=== Extract provided ===
———

Ancient history? Until recently one would have thought so, of the Butler case and others striking down Franklin Roosevelt’s efforts to deal with the Depression. For in 1937, in NLRB v. Jones & Laughlin, two justices changed their position and the Supreme Court abandoned the attempt to hold the government powerless to act against national economic disaster.

But now those pre-1937 decisions of the Court do not look so dusty. Once again we have headstrong conservative justices on the Supreme Court, eager to impose their vision of governance. In a suit that will reach the Court in a year or two, Republican state attorneys general are challenging the recently enacted health care law as beyond federal power: a claim reminiscent of the rationale of the decisions before 1937.

The justice who set the Court on its radical turn to the right is Antonin Scalia, the subject of Joan Biskupic’s fascinating biography, American Original. For years after his appointment by Ronald Reagan in 1986, Justice Scalia was often a loner, uncompromising in his views and seemingly unconcerned—indeed pugnacious—in his failure to enlist colleagues. Then, in 1991, Justice Clarence Thomas joined the Court, appointed by George H.W. Bush, and he almost unfailingly agreed with Scalia. In 2005 President Bush chose John Roberts as chief justice and Samuel Alito as an associate justice—both far to the right.

Chief Justice Roberts in particular made a profound difference. He came to the Court with the most definite political program of any appointee in generations: enlarge the power of the president, destroy affirmative action, support corporations. There were now four almost-certain votes for conservative outcomes, and Justice Anthony Kennedy often added a fifth. The way was open for decisions like Citizens United v. FEC in January 2010, which ended limits on corporate political spending.1

But Scalia remains the most interesting of the conservatives, the most provocative. He does not hesitate to be sarcastic, even contemptuous, about his colleagues when he disagrees with them. When Justice Sandra Day O’Connor disappointed him in 1989 by not providing the fifth vote to overrule the abortion decision Roe v. Wade, he wrote in dissent that her rationale “cannot be taken seriously.”

When, a few months earlier, the Court upheld the post-Watergate statute allowing the appointment of independent counsels to investigate executive branch wrongdoing, Scalia was the lone dissenter. He saw the law as an infringement on the president’s power to control the executive and said that it created a new branch of government, “a sort of junior-varsity Congress.” His language seemed shrill, but Kenneth Starr’s out-of-control impeachment investigation of President Clinton a decade later proved Scalia’s doubts prophetic.

———

=== Exercise set ===
**1.** Using the text on the Supreme Court above, answer these questions in full sentences.
(a) In which 1937 case did two justices change their position?
(b) Who wrote the biography American Original?
(c) What did the decision in Citizens United v. FEC end?
**2.** Does each statement below agree with the text on the Supreme Court? Reply yes or no to each, and quote the exact words that decide it.
(a) Republican state attorneys general are challenging the health care law as beyond federal power.
(b) Clarence Thomas seldom agreed with Scalia after joining the Court.
(c) Justice Sandra Day O'Connor supplied the fifth vote to overrule Roe v. Wade in 1989.

=== Given information ===
———

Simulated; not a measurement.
{"formula": "Ta(O2)F5", "space_group": "Imm2", "property": "a calculation that gave no result", "of": {"calculation": "magnetocrystalline anisotropy", "settings": {"functional": "r2SCAN", "self-consistent": false}}, "method": {"name": "magnetocrystalline anisotropy, for the crystal as relaxed in r²SCAN+rVV10", "program": "dft"}, "notes": ["The remaining notes are on the crystal's structure and ground state.", "Where the moments lie on non-metals, the gap in r²SCAN+rVV10 can be far narrower than a hybrid functional's.", "With spin–orbit coupling a gap in r²SCAN+rVV10 is usually too narrow, so it needn't be nearer the real one than the gap without.", "r²SCAN+rVV10 can choose the wrong magnetic order, or give one to a crystal that really has none."], "structure": {"cell": {"a": 7.182, "b": 8.109, "c": 4.161}, "sites": [["Ta", "2a", 0, 0, 0], ["O", "2b", 0, 0.5, 0.0854], ["O", "2b", 0, 0.5, 0.7954], ["F", "2a", 0, 0, 0.4587], ["F", "8e", 0.1803, 0.1599, 0.9228]], "relaxed_in": "r²SCAN+rVV10", "starting_structure": "a calculated one from the Alexandria database"}, "ground_state": {"method": "r²SCAN+rVV10", "program": "dft", "energy_above_hull_meV_per_atom": 80, "magnetic_order": "antiferromagnetic"}, "notes_on_the_results": {"notes": ["The anisotropy is not settled, since second variation couldn't be solved, and self-consistent runs alone aren't made for an order of so low a symmetry. The finest k-mesh has 45 points, with a smearing of 0.05 eV."]}, "run_times": {"this_calculation": ["r²SCAN single point with force-theorem magnetic anisotropy, stopped by an error (16 atoms, 45 k-points, spin-polarised): 32 s on 16 vCPUs (AMD EPYC).", "r²SCAN single point (16 atoms, 45 k-points, spin-polarised): 17 s on 4 vCPUs (AMD EPYC).", "pymatgen, Ewald sums of magnetic dipoles: 1 s on 4 vCPUs (AMD EPYC).", "Together these used 9.7 vCPU-minutes."]}}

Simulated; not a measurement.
{"formula": "Nb15Rh", "space_group": "Pm-3m", "property": "electric field gradients and quadrupole couplings", "method": {"name": "r²SCAN", "program": "dft", "known_error": "In our tests on 74 crystals, 83 quadrupole couplings of various elements lay typically 10% from the measured ones, and within 25% four times in five, though small ones can be far off."}, "notes": ["Vzz at other sites: Rh 0 by symmetry."], "caution": "Some of these results are doubtful; see the notes after them.", "structure": {"cell": {"a": 6.563}, "sites": [["Nb", "1a", 0, 0, 0], ["Nb", "3c", 0, 0.5, 0.5], ["Nb", "3d", 0.5, 0, 0], ["Nb", "8g", 0.2516, 0.2516, 0.2516], ["Rh", "1b", 0.5, 0.5, 0.5]], "relaxed_in": "r²SCAN", "starting_structure": "a guess, made by putting other elements into another crystal's structure, and relaxing or resizing it with learned potentials"}, "values": {"sites": null}, "ground_state": {"method": "r²SCAN", "program": "dft", "energy_above_hull_meV_per_atom": 0, "magnetic_order": "none"}, "notes_on_the_results": {"notes": ["The gradients are for atoms at rest. Vzz is the tensor's principal value of largest size, in 10²¹ V/m², and η its asymmetry. C_Q is the size of eQVzz/h, for ⁹³Nb, which has spin 9/2 and Q = −320 mb (Stone, IAEA, INDC(NDS)-0833, 2021). A site's number counts its element's sites in the structure's order. None is given as a value, since a gradient at Nb didn't settle.", "Nb1 has no gradient.", "At Nb2, Vzz = +7.35 along ⟨100⟩ and η = 0, so ⁹³Nb has C_Q = 56.9 MHz and its highest NQR line at 9.48 MHz. A coarser mesh of k-points changes it by 5%.", "The gradient at Nb3 didn't settle, since its Vzz of about −0.51 changes by 0.44 on a coarser mesh of k-points.", "At Nb4, Vzz = −1.59 along ⟨111⟩ (along its bonds to Nb and Rh) and η = 0, so ⁹³Nb has C_Q = 12.3 MHz and its highest NQR line at 2.05 MHz. A coarser mesh of k-points changes it by 16%.", "By Löwdin's projections, Nb2's d orbitals hold 4.41 electrons, and dxy + dx²−y² − (dxz + dyz)/2 − dz² is +0.02, with z along the axis of Vzz; Nb4's d orbitals hold 4.31 electrons, and dxy + dx²−y² − (dxz + dyz)/2 − dz² is +0.12, with z along the axis of Vzz. These counts move charge from anions to cations, so they compare only between sites with like neighbours, and to about 0.03 electron. A positive imbalance makes Vzz more positive, but uneven p orbitals, which aren't counted, often outweigh it.", "At another element's site that isn't called unsure, a coarser mesh of k-points may change the gradient by up to a quarter, or by 0.04 × 10²¹ V/m² where it is small."]}, "run_times": {"this_property": ["r²SCAN single point with electric field gradients, 2 runs (16 atoms): 16 s (500 k-points) and 22 s (686 k-points) on 4 vCPUs (AMD EPYC).", "r²SCAN single point (16 atoms, 686 k-points): 26 s on 4 vCPUs (AMD EPYC).", "Together these used 4.3 vCPU-minutes."]}}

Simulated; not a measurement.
{"formula": "Ca2SBr2", "space_group": "R-3m", "property": "refractive index and optical absorption", "method": {"name": "r²SCAN+rVV10 by independent particles, moved to HSE06's gap, without excitons, local fields, phonons or spin–orbit coupling", "program": "dft", "known_error": "In our tests on 54 crystals with direct gaps over 1.2 eV, it missed the refractive index measured below the gap by 3% on average, while Abbe numbers were about a quarter too high, and absorption near the edge was often only half the measured."}, "notes": ["Local fields would lower the index and the absorption most for light polarised perpendicular to its layers. In our tests on four layered semiconductors, that index less the one within the layers was 0.2 to 0.6 too high, so a large birefringence may be half the real one, and a small one many times too small or of the wrong sign.", "Coordinates of k are in the reciprocal axes of the conventional cell.", "The remaining notes are on the crystal's structure and ground state.", "The gap in r²SCAN+rVV10 is typically 20 to 30% too narrow, by our tests."], "caution": "Some of these results are doubtful; see the notes after them.", "structure": {"cell": {"a": 4.105, "c": 28.835}, "sites": [["Ca", "6c", 0, 0, 0.3895], ["S", "3a", 0, 0, 0], ["Br", "6c", 0, 0, 0.2213]], "relaxed_in": "r²SCAN+rVV10", "starting_structure": "a calculated one from the Alexandria database"}, "values": {"refractive_index_at_long_wavelengths": 1.9, "electronic_permittivity": 3.6, "refractive_index_at_589_nm": 1.94, "refractive_index_at_589_nm_by_polarisation": {"across c": 1.95, "along c": 1.93}, "birefringence_at_long_wavelengths": 0.021, "birefringence_at_589_nm": 0.023, "abbe_number": 28, "onset_of_direct_absorption_at_1_per_μm_eV": 5.37, "onset_above_band_gap_eV": 0.77, "onset_of_direct_absorption_at_10_per_μm_eV": 5.39, "direct_absorption_at_589_nm_per_μm": 0, "efficiency_of_an_ideal_solar_cell_0.5_μm_thick_by_direct_absorption_percent": 0.0}, "ground_state": {"method": "r²SCAN+rVV10", "program": "dft", "energy_above_hull_meV_per_atom": 9, "magnetic_order": "none"}, "notes_on_the_results": {"notes": ["Every transition is moved up by 0.79 eV, which makes the least direct gap 5.37 eV, as in HSE06. The band gap in HSE06 is 4.60 eV, and without phonons nothing is absorbed between the two.", "The transition across r²SCAN+rVV10's least direct gap, at the zone-boundary point k = (0.5, 0, 0.5), is allowed: its Kane energy 2|p|²/m is 1.73 eV, as a mean over polarisations (0.80 across c and 3.6 along c). Another strong transition lies only 0.04 eV higher, and isn't counted.", "Up to 12 eV, the mean ε₂, smoothed by 0.1 eV, has peaks of 3.8 at 6.0 eV and 6.2 at 8.1 eV.", "Spin–orbit coupling, which is left out, narrows the band gap by 0.07 eV, and may move the onsets by as much.", "The onsets share the error of HSE06's gap. In our tests on crystals other than halides to which it gave 4 to 6 eV, HSE06 missed 14 measured band gaps by 0.4 eV on average, nearly always too narrow, and 28 edges of absorption by as much, either way."]}, "run_times": {"this_property": ["HSE06 single point with band energies (5 atoms, 49 k-points, bands at 4 k-points): 9 s on 16 vCPUs (Intel Xeon).", "r²SCAN+rVV10 single point with independent-particle optics (5 atoms, 121 k-points, 56 bands, k·p interpolation between the k-points): 11 s on 4 vCPUs (AMD EPYC).", "r²SCAN+rVV10 single point with independent-particle optics (5 atoms, 121 k-points, 1 k-point for the optics, 25 empty bands): 15 s on 4 vCPUs (Intel Xeon).", "Together these used 4.1 vCPU-minutes."]}}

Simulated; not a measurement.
{"formula": "Lu5In3", "space_group": "P6_3/mcm", "property": "relaxed structure and ground state", "method": {"name": "BEEF-vdW", "program": "VASP 6.6.1", "in_general": "The crystal is relaxed with density functional theory in VASP, a plane-wave PAW code, using BEEF-vdW, a nonlocal van der Waals functional that was trained on molecules, solids and surfaces, with spin. DFT starts from a learned potential's guess (PET-MAD or PET-OMat) where that lies near the starting structure, and from the starting structure too where the guess goes far. A few collinear magnetic orders are tried wherever a moment survives, and the relaxation keeps the starting symmetry unless such an order lowers it. All this is at 0 K, for perfectly ordered crystals, without zero-point energy, spin–orbit coupling or a Hubbard U. VASP gives the energies, forces and stresses, and our own optimiser moves the atoms and the cell, with the stress corrected for the finite cutoff."}, "structure": {"cell": {"a": 8.93, "c": 6.4}, "sites": [["Lu", "4d", "1/3", "2/3", 0], ["Lu", "6g", 0.2345, 0, 0.25], ["In", "6g", 0.5986, 0, 0.25]], "relaxed_in": "BEEF-vdW", "starting_structure": "a calculated one from the Materials Project", "before_relaxation": {"space_group": "P6_3/mcm", "cell": {"a": 8.863, "c": 6.501}, "sites": [["Lu", "4d", "1/3", "2/3", 0], ["Lu", "6g", 0.2491, 0, 0.25], ["In", "6g", 0.6073, 0, 0.25]]}}, "values": {"volume_Å3_per_atom": 27.63, "density_g_per_cm3": 9.16, "formation_energy_eV_per_atom": -0.293, "band_gap_eV": 0.0, "magnetic_order": "none"}, "notes_on_the_results": {"notes": ["Relaxed Lu₅In₃: space group P6_3/mcm, 16 atoms in the primitive cell, 27.63 Å³ per atom, 9.16 g/cm³", "Neighbours: Lu1 has 6 In at 3.16 Å and 8 Lu (2 at 3.20 and 6 at 3.85 Å). Lu2 has 5 In (2 at 3.12, 1 at 3.25 and 2 at 3.53 Å) and 10 Lu (2 at 3.63, 4 at 3.82 and 4 at 3.85 Å). In has 9 Lu at 3.12 to 3.53 Å and 2 In at 3.65 Å.", "Formation energy: −0.293 eV per atom, from hcp Lu (space group P6_3/mmc) and tetragonal In (space group I4/mmm).", "Magnetism: no moments. No lower state came from starting with parallel or opposed spins. The first, coarse run had moments, which died in the relaxation.", "Band gap (BEEF-vdW): none, so it is a metal. The density of states at the Fermi level, averaged over about 0.1 eV, is 1.15 per eV per atom."]}, "run_times": {"this_calculation": ["VASP, BEEF-vdW single point, 10 runs: from 1.9 min (16 atoms, 12 k-points, spin-polarised, light settings) to 51 min (32 atoms, 36 k-points, spin-polarised, light settings) on 32 vCPUs, summing to 95 min.", "The learned potential PET-OMat, finite-difference Hessian to precondition DFT's relaxation (16 atoms): 8 s on 4 vCPUs (AMD EPYC).", "VASP, BEEF-vdW relaxation (16 atoms, 80 k-points, spin-polarised, 4 steps): 15 min on 32 vCPUs (Intel Xeon).", "VASP, BEEF-vdW single point with band energies (16 atoms, 150 k-points, bands at 47 k-points): 10 min on 32 vCPUs (Intel Xeon).", "Together these used 64 vCPU-hours."]}}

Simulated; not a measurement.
{"formula": "Sr2Ni2Ir", "space_group": "C2/c", "property": "Mössbauer parameters", "of": {"nucleus": "193Ir"}, "method": {"name": "r²SCAN", "program": "our DFT code", "known_error": "In our tests its isomer shifts missed 7 measured ones by 0.12 mm/s on average, of a range of 2.5, but none was in an alloy."}, "notes": ["The parameters are for atoms at rest. They are calculated with harder PAW data than usual. Velocities are for the γ ray of 73 keV. The splitting has the sign of eQVzz, for the ground level's tabulated quadrupole moment Q of +751 mb (Stone, IAEA, INDC(NDS)-0833, 2021).", "The isomer shift is against Ir metal, from the density at the nucleus by a straight line that is fitted to the measured shifts of 7 sites. So few sites make the known error itself unsure, and five of them are complex ions, which we calculated in salts of our own choice. We have compared this nucleus's splitting with measurement in only one oxide, where they agreed.", "Spin–orbit coupling is left out, which can move the gradients at and beside Ir. In our tests it moved some heavy elements' by next to nothing, and Bi's in Bi₂Se₃ by over half.", "In our repeats, our DFT code's and VASP's largest splittings of this nucleus differed by over a quarter in 8 of 34 crystals."], "values": {"sites": {"Ir": {"isomer_shift_mm_per_s": 1.81}}}, "structure": {"cell": {"a": 9.57, "b": 5.717, "c": 8.149, "beta": 100.42}, "sites": [["Sr", "8f", 0.1552, 0.1038, 0.158], ["Ni", "8f", 0.1037, 0.392, 0.502], ["Ir", "4e", 0, 0.5892, 0.25]], "relaxed_in": "r²SCAN", "starting_structure": "a calculated one from the Alexandria database"}, "ground_state": {"method": "r²SCAN", "program": "our DFT code", "energy_above_hull_meV_per_atom": 68, "magnetic_order": "none"}, "notes_on_the_results": {"notes": ["By Löwdin's projections, Ir's d orbitals hold 8.15 electrons, and dxy + dx²−y² − (dxz + dyz)/2 − dz² is +0.26, with z along the axis of Vzz. These counts move charge from anions to cations, so they compare only between sites with like neighbours, and to about 0.03 electron. A positive imbalance makes Vzz more positive, but uneven p orbitals, which aren't counted, often outweigh it.", "The remaining notes are on the crystal's structure and ground state.", "Another structure of this formula, one from Alexandria in space group Immm, lies 22 meV per atom below the crystal."]}, "run_times": {"this_property": ["Our DFT code, r²SCAN single point with electric field gradients, 2 runs (10 atoms, 800 eV cutoff): 69 s (864 k-points) and 1.9 min (1,890 k-points) on 16 vCPUs (AMD EPYC).", "Our DFT code, r²SCAN single point (10 atoms, 405 k-points): 11 s on 16 vCPUs (AMD EPYC).", "Together these used 52 vCPU-minutes."]}}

———

=== Task-by-task solutions ===
**1.**
(a) Two justices changed their position in NLRB v. Jones & Laughlin.
(b) Joan Biskupic wrote the biography American Original.
(c) The decision ended limits on corporate political spending.

**2.**
(a) Yes: "Republican state attorneys general are challenging the recently enacted health care law as beyond federal power".
(b) No: "he almost unfailingly agreed with Scalia".
(c) No: "by not providing the fifth vote to overrule the abortion decision Roe v. Wade".